XMC Cat lead developer Scott Jensen noted that what makes XMC Cat so powerful is its ability to adapt to the languages used by various scientific communities, instead of requiring the user to learn a great deal of specialized knowledge.

"Many scientific communities have developed their own metadata schemas and vocabularies to describe their data," Jensen said. "XMC Cat is architected to adapt to these various schemas -- so unlike similar tools, it adapts to the scientific community, rather than requiring the community to adapt to the software. It also provides scientists point-and-click access to data without requiring them to learn new query languages or command-line tools."

Other features of XMC Cat include:

• A web-based wizard that walks the user through the process of building configuration files from a metadata schema, which then configures the catalog at installation.

• A point-and-click query interface that adapts automatically to concepts contained in the user community schema. This allows scientists to query the metadata by selecting familiar concepts and using the standard vocabulary of their scientific discipline.
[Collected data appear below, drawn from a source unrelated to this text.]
Er4WN4 [P4/nmm], (113) surface; ML-DFT (r2SCAN); surface energy σ 1.60 J m⁻²
Bi(0001)/1L ZrSe2; ML-r2SCAN+rVV10 with HSE06 band edges (remark: this method failed a lab check); n-type Schottky barrier height 0.20 eV
CrIn7Cd8Sb16 [I-42m]; ML-r2SCAN+rVV10; formation enthalpy -0.09 eV/atom
MoPtBaO6 [P312]; ML-DFT (r2SCAN); predicted band gap E_g 1.44 eV
V2Nb4CrGeO20 [P2]; ML-r2SCAN+rVV10; G-modulus 49.0 GPa
SnTiOs2(2 1 1) surface [Fm-3m]; ML-r2SCAN+rVV10; surface energy σ 2.92 J m⁻²
VP contact on α-Ga2O3(0001); ML-r2SCAN with HSE06 band edges (remark: this method failed a lab check); n-type Schottky barrier height 0.81 eV
a-Pb25.2In15.8Al4.1O55; ML-r2SCAN+rVV10 (remark: a learned potential made the glass); formation energy -1.65 eV/atom
IrLi4O5 [P-1]; ML-PBEsol+U; low-frequency dielectric constant 21.6
W5Cr2Li5N13(0 1 1) surface [P2/m]; ML-DFT (r2SCAN); WF 4.21 eV
Bi2O3 [P21/c], (001) surface, from the bulk band edges; ML-hybrid DFT (HSE06); VBM depth below vacuum 5.58 eV
Sn3InCo2Ca2 [Cm]; ML-DFT (r2SCAN); predicted band gap E_g 0.00 eV
CoNi2Cu4 [I4/mmm], (301) surface; ML-DFT (r2SCAN); WF 4.85 eV
amorphous B83Pb9Nb8 oxide; ML-DFT (r2SCAN) (remark: a learned potential made the glass); static relative permittivity 6.09
WLa6O12 [R-3], tungsten-site vacancy (V(W)); ML-hybrid DFT (HSE06) (remark: further charges may be stable); E(+/0) - E_VBM 1.57 eV
YAsO3 [Pnma], As–Y exchange defect, charge: 0; ML-r2SCAN+U; defect formation energy E_form of a closely spaced antisite pair 2.44 eV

• The ability to share query definitions. This is useful for locating certain model configurations or combinations of environment variables that may cause a particular model to become unstable or generate anomalous results. With XMC Cat, scientists can share their queries with others, who can in turn run it against their private data collections to see if any experiments could be impacted -- always good to know before you publish!

• Data remain private and stay in scientists' workspaces until they are made public.

• Additional metadata can be added quickly, easily, and incrementally to the existing catalog of an experiment or data set, even when a scientist is running long experiments or workflows. Metadata, as well as archived data, can be used to monitor ongoing experiments.

• A simple plug-in interface allows scientists to add modules that automatically harvest additional metadata from files -- such as experiment or workflow configuration files or the headers of binary formats such as NetCDF, HDF, or FITS.

To learn more about XMC Cat, visit: http://www.dataandsearch.org/dsi/xmccat.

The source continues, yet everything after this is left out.